As Dennis said: " So it really depends on the amp, and its current delivery capabilities to be able to keep those notes sharp/accurate ."
Maggies are not the only spkrs that sound better when the amp driving them has bags of current-delivery capability. A mate of mine had some stand-mount B&Ws for many years. He first drove them with a very good-sounding Oz-made 40w tube amp. They sounded very nice - if a little bland ... so one day he decided to try a 150wpc ss amp. That made a huuuge difference ... and he thought he was done! Then, a wicked friend brought over his Magtech to try (500w into 8 ohms, 900w into 4 ohms ... and stable into 2!). Russ then bought a Magtech! :-))
Well, with all forms of conversion to mechanical motion from electricity, it's the magnetic field of the permanent magnets interacting with the magnetic field of the voice coil, or in the case of Magnepans, the linear voice wires. The magnetic field of the wire is generated from the current flowing in the wire. Voltage and current are inter-related but the current (flow of electrons) is what generates the magnetic field.

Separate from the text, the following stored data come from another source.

| compound | space group | method | CIELAB lightness | CIE 1976 a* coordinate | CIELAB b* | chroma C* |
|---|---|---|---|---|---|---|
| CaLaPd4In2 | P-6m2 | r2SCAN | 74 | 12 | 4 | 13 |
| rhombohedral SrMgPdAg | R3m | r2SCAN | 84 | -1 | 11 | 11 |
| hexagonal Zr3Pt2In3 | P-62m | r2SCAN | 79 | 1 | 2 | 3 |
| hexagonal CaRh3Ge2 | P6/mmm | r2SCAN | 84 | -2 | 15 | 15 |
| Au2F | C2 | r2SCAN | 68 | 3 | 7 | 8 |
| orthorhombic Mg6Ag5 | Immm | r2SCAN | 88 | 1 | -4 | 4 |
| monoclinic Ni2AlP | P21/c | r2SCAN | 76 | 0.00 | 6 | 6 |
| monoclinic Ca8RhIn2 | C2/m | r2SCAN | 79 | 0.00 | 4 | 4 |
| tetragonal SrPdCuSbAs | P4/nmm | r2SCAN | 63 | 22 | 4 | 23 |
| monoclinic ScTa2NbC4 | P2/m | r2SCAN | 64 | 1 | -8 | 8 |
| trigonal YbGa2H2 | P-3m1 | r2SCAN | 72 | -1 | -1 | 1 |
| cubic YMgRhIr | F-43m | r2SCAN | 80 | 2 | 9 | 9 |
| cubic ordered Cu4Te0.5S2.5 | F-43m | r2SCAN | 45 | -11 | -15 | 19 |
| orthorhombic La3Pd3Cu2 | Cmcm | r2SCAN | 74 | 4 | 0.00 | 4 |
| tetragonal Mg2AgAu2 | P4/mbm | r2SCAN | 93 | 0.00 | 2 | 2 |
| tetragonal Pd3Cd | I4/mmm | r2SCAN | 82 | 0.00 | 5 | 5 |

Simulation summary

LiPd6Ge (space group Fm-3m) by r2SCAN → density 10.28 g/cm³, energy above competing phases 67 meV/atom, cohesive energy 4.08 eV/atom, states at Fermi level 0.86 per eV per atom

Still I=V/R. As the Magnepans driven active is a pure restive load there is not a lot of currrent running through them. The power amps used by myself will not run out of current but of voltage. They can deliver a maximum peak current of 80 A but that will only be the case with some completely stupid speakers which need to go back to the designing board. With the 4 Ohm basses of a Magnepan peak current may be about 10 A (400 W in 4 Ohm).
I think it depends on the amp, some amps spec'd at high voltage/wattage will fall short on current delivery under load with dynamics, which again will create higher than 'average' instantaneous current/voltage demands. A lower wattage amp that can deliver high current can be OK, if it can keep up with the instantaneous demand (at lower volumes, of course).